Boot fails after ram upgrade

Hi all,

I am using Linux & OpenSuSE for years… I updated my OS to Tumbleweed 64 Bits 3-4 months before and it worked perfectly until today.

My Lenovo 3000 G530 laptop had 3 ( 2 + 1 ) GBs of memory and I upgraded ram to 4 ( 2 + 2 ) gigs and it does not boot after then.

System boots to grub successfully.
When i select one of the installed kernels ( 3.5.x desktop/default/vanilla, 3.1.x desktop/default/vanilla ) computer resets in seconds.
failsafe kernels also reset the computer.
There is not any weird messages in screen before rebooting.
System boots normally with single module or any setup with 3 GBs in total.

  • I updated the BIOS to latest version.
  • I checked memory modules via memtest and no error reported.
  • My system has dual boot with Win7 64 Bit ( that i wrote this ) and it works perfectly.

So I am absolutely sure that hardware is good.

  • I have a large collection of dists, I successfully boot with;
    – gentoo 64 Bits CD
    – gentoo 32 Bits CD
    – OpenSuSE 10.3 32 Bits DVD
    – OpenSuSE 11.4 32 Bits DVD
    – System Rescue CD 64 Bits
    – System Rescue CD 32 Bits
    – Ubuntu 11.4 64 Bits DVD

  • But failed with;
    OpenSuSE 12.1 64 Bits Net Install CD
    OpenSuSE 10.2 64 Bits DVD

  • I tried to boot OpenSuSE 64 Bits CD/DVD’s and my installed kernels with these options, but no success…
    – acpi=off
    – acpi=force
    – pci=noacpi
    – acpi=oldboot
    – apm=off
    – ide=nodma
    – edd=on
    – edd=off
    – noapic
    – nolapic

This smells like a bug in openSuSE 64 Bits kernels and i will file a bug report if i would get a solution in forums.

Anybody ever saw something like this before ? any ideas ???

It is far more likely that you are having memory error problems, than that you have found a kernel bug.

I was thinking the same before booting Windows and other distros. But everything works fine so this cant be true.

I compiled a 64 Bits kernel; from 2.6.38.8 vanilla kernel sources using Ubuntu’s kernel config. It booted and i am using this custom kernel right now.

Now its clear that there is a problem in OpenSuSE’s 64 Bits kernels :frowning:

I will try to compile 3.x kernels when i have some spare time…

On 08/07/2012 09:46 AM, xsdnd wrote:
>
> I was thinking the same before booting Windows and other distros. But
> everything works fine so this cant be true.
>
>
> I compiled 2.6.38.8 vanilla kernel from sources using Ubuntu’s kernel
> config. It booted and i am using this custom kernel right now.
> Now its clear that there is a problem in OpenSuSE’s kernels :frowning:
>
> I will try to compile 3.x kernels when i have some spare time…
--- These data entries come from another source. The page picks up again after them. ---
Relaxed structures from a DFT study of Ni on Mo's site in MoS2 (R3m)

They can include metastable forms and reference structures, such as a clean host or a free molecule. Learned potentials proposed many of the starting structures, and made any amorphous part.

A periodic cell (Mo15NiS32, charge -2), relaxed in r2SCAN+rVV10:
48
Lattice="6.3508 -3.6667 -6.1949 0 7.3333 -6.1949 6.3508 3.6667 6.1949" pbc="T T T"
S 6.35 -1.691 -7.75
S 4.765 0.969 -7.76
S 7.934 0.969 -7.76
S 6.349 3.685 -7.767
S 7.925 6.406 -7.76
S 1.57 6.387 -7.679
S 11.129 6.385 -7.681
Mo 4.791 -0.844 -6.201
Mo 7.91 -0.843 -6.201
Mo 3.185 1.845 -6.194
Mo 9.514 1.846 -6.194
Mo 6.349 1.875 -6.198
Mo 1.638 4.505 -6.193
Mo 11.06 4.504 -6.193
Mo 4.774 4.58 -6.199
Mo 7.924 4.579 -6.199
Mo 3.212 7.311 -6.193
Mo 6.35 7.318 -6.199
Mo 9.487 7.309 -6.194
S 1.579 6.383 -4.696
S 11.119 6.379 -4.695
S 6.35 -1.701 -4.649
S 4.769 0.964 -4.632
S 7.93 0.965 -4.633
S 3.207 3.649 -4.621
S 9.492 3.649 -4.622
S 6.349 3.687 -4.631
S 4.776 6.404 -4.634
S 7.923 6.403 -4.634
S 4.774 -0.927 -1.565
S 3.147 7.315 -1.573
S 9.551 7.315 -1.572
S 3.133 1.822 -1.541
S 6.35 1.824 -1.55
S 9.567 1.821 -1.541
S 4.755 4.563 -1.549
S 7.944 4.563 -1.549
S 6.349 7.292 -1.543
Mo 4.746 2.733 0
Mo 7.952 2.732 0
Mo 6.35 5.468 0.005
Ni 6.35 10.273 0.014
S 3.133 1.826 1.539
S 6.35 1.823 1.546
S 9.567 1.825 1.538
S 6.349 7.294 1.549
S 4.753 4.562 1.556
S 7.946 4.561 1.556

A periodic cell (Mo15NiS32, charge -2, atomic moments summing to 1.8 μB), relaxed in r2SCAN+rVV10:
48
Lattice="6.3508 -3.6667 -6.1949 0 7.3333 -6.1949 6.3508 3.6667 6.1949" pbc="T T T"
S 4.774 0.954 -7.752
S 7.935 0.953 -7.752
S 3.21 3.666 -7.775
S 6.353 3.689 -7.757
S 9.497 3.664 -7.776
S 6.356 -1.782 -7.703
S 1.583 6.423 -7.703
S 11.119 6.416 -7.707
Mo 4.777 -0.856 -6.182
Mo 7.937 -0.856 -6.182
Mo 3.196 1.862 -6.195
Mo 6.354 1.869 -6.194
Mo 9.512 1.862 -6.195
Mo 1.653 4.543 -6.206
Mo 11.055 4.54 -6.207
Mo 4.772 4.599 -6.203
Mo 7.936 4.598 -6.203
Mo 6.355 7.324 -6.202
S 1.566 6.433 -4.719
S 11.135 6.425 -4.715
S 6.356 -1.75 -4.642
S 4.771 0.965 -4.628
S 7.939 0.965 -4.628
S 3.206 3.675 -4.626
S 6.354 3.697 -4.641
S 9.502 3.673 -4.627
S 4.779 6.422 -4.632
S 7.927 6.419 -4.631
S 4.779 -0.91 -1.576
S 7.928 -0.912 -1.577
S 6.355 7.329 -1.551
S 6.356 1.842 -1.546
S 3.158 1.855 -1.544
S 9.554 1.852 -1.543
S 4.76 4.593 -1.55
S 7.951 4.593 -1.55
Mo 3.242 0.028 -0.005
Mo 9.465 0.023 -0.005
Mo 4.758 2.763 0.001
Mo 7.953 2.762 0.001
Mo 6.355 5.502 -0.002
Ni 6.35 10.353 -0.027
S 6.356 1.837 1.542
S 9.546 1.846 1.549
S 6.354 7.339 1.535
S 3.167 1.849 1.551
S 4.762 4.597 1.552
S 7.948 4.596 1.553

A periodic cell (Mo15NiS32, charge -2, atomic moments summing to 3.5 μB), relaxed in r2SCAN+rVV10:
48
Lattice="6.3508 -3.6667 -6.1949 0 7.3333 -6.1949 6.3508 3.6667 6.1949" pbc="T T T"
S 6.354 3.669 -7.757
S 4.78 0.918 -7.721
S 7.928 0.919 -7.721
S 6.354 -1.894 -7.573
Mo 3.185 1.853 -6.192
Mo 6.355 1.861 -6.175
Mo 9.525 1.853 -6.192
Mo 4.773 4.589 -6.209
Mo 7.937 4.589 -6.208
Mo 3.209 7.31 -6.204
Mo 9.501 7.31 -6.203
Mo 4.781 -0.859 -6.108
Mo 7.929 -0.858 -6.109
S 3.168 3.693 -4.655
S 9.541 3.692 -4.654
S 1.545 6.454 -4.749
S 11.162 6.451 -4.746
S 4.756 0.993 -4.602
S 7.954 0.993 -4.603
S 6.354 3.697 -4.64
S 4.773 6.41 -4.64
S 7.936 6.409 -4.64
S 6.355 -1.631 -4.486
S 4.783 -0.911 -1.567
S 7.926 -0.911 -1.566
S 3.148 7.315 -1.583
S 6.354 7.313 -1.588
S 9.559 7.314 -1.584
S 3.131 1.849 -1.51
S 6.354 1.843 -1.539
S 9.576 1.848 -1.509
S 4.756 4.573 -1.547
S 7.951 4.572 -1.547
Ni 6.352 10.717 -0.25
Mo 4.75 8.225 -0.054
Mo 7.959 8.226 -0.054
Mo 6.355 0 -0.001
Mo 4.759 2.748 0.017
Mo 7.951 2.748 0.017
Mo 6.355 5.497 -0.012
S 6.355 7.355 1.512
S 3.166 1.813 1.569
S 6.354 1.83 1.563
S 9.542 1.813 1.57
S 4.771 4.592 1.559
S 7.938 4.592 1.559
S 4.689 2.707 4.561
S 8.019 2.707 4.56

A periodic cell (Mo15NiS32, atomic moments summing to 1.7 μB), relaxed in r2SCAN+rVV10:
48
Lattice="6.3508 -3.6667 -6.1949 0 7.3333 -6.1949 6.3508 3.6667 6.1949" pbc="T T T"
S 6.375 3.68 -7.746
S 9.555 3.711 -7.689
S 7.989 6.414 -7.695
S 11.298 6.527 -7.465
Mo 3.186 1.842 -6.209
Mo 6.354 1.839 -6.211
Mo 9.532 1.838 -6.184
Mo 4.768 4.589 -6.21
Mo 6.352 7.334 -6.188
Mo 7.934 4.581 -6.149
Mo 11.095 4.574 -6.058
Mo 9.506 7.323 -6.07
S 6.356 -1.935 -4.829
S 1.481 6.481 -4.83
S 7.934 0.9 -4.66
S 4.742 6.417 -4.651
S 4.776 0.926 -4.649
S 9.48 3.616 -4.576
S 3.188 3.676 -4.648
S 6.327 3.656 -4.635
S 7.883 6.405 -4.577
S 10.951 6.31 -4.423
S 1.665 -0.943 -1.628
S 4.83 -0.929 -1.595
S 6.38 1.831 -1.553
S 0.022 1.93 -1.633
S 3.215 1.857 -1.609
S 4.778 4.603 -1.551
S 11.112 4.602 -1.583
S 1.612 4.655 -1.591
S 9.539 7.324 -1.581
S 9.528 1.786 -1.511
S 7.933 4.579 -1.541
S 6.304 7.358 -1.506
Ni 0.442 0.26 -0.255
Mo 3.231 -0.018 -0.078
Mo 1.604 2.804 -0.077
Mo 7.947 2.747 0.019
Mo 4.777 2.756 -0.021
Mo 11.09 2.794 -0.025
Mo 6.352 5.505 0.022
Mo 7.96 8.207 -0.024
S 3.163 1.823 1.489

You make it sound as if openSUSE uses a different kernel than does Ubuntu. That
is not true - both use the mainline kernel maintained by Linus Torvalds. There
are usually some distro patches applied, but none of them affect anything as
basic as memory management.

There is a possibility that a bug was introduced between 2.6.38 and 3.1, but I
think this is unlikely for an undetected bug to last this long.

You also need to compare the configuration parameters used with the Ubuntu
kernel with those of the openSUSE kernel you tried. There could be a problem there.

Ah sorry for misunderstanding i did not want to say something like that. Of course they share the very same code base…

I think cause of the problem is in module configrations but i dont a have a 2.6.38 OpenSuSE kernel config so i could not get a diff.

If everything works when i compile the kernel 3.1.10 with current running config than we could diff the problematic module configuration and possibly file a bug report with a fix.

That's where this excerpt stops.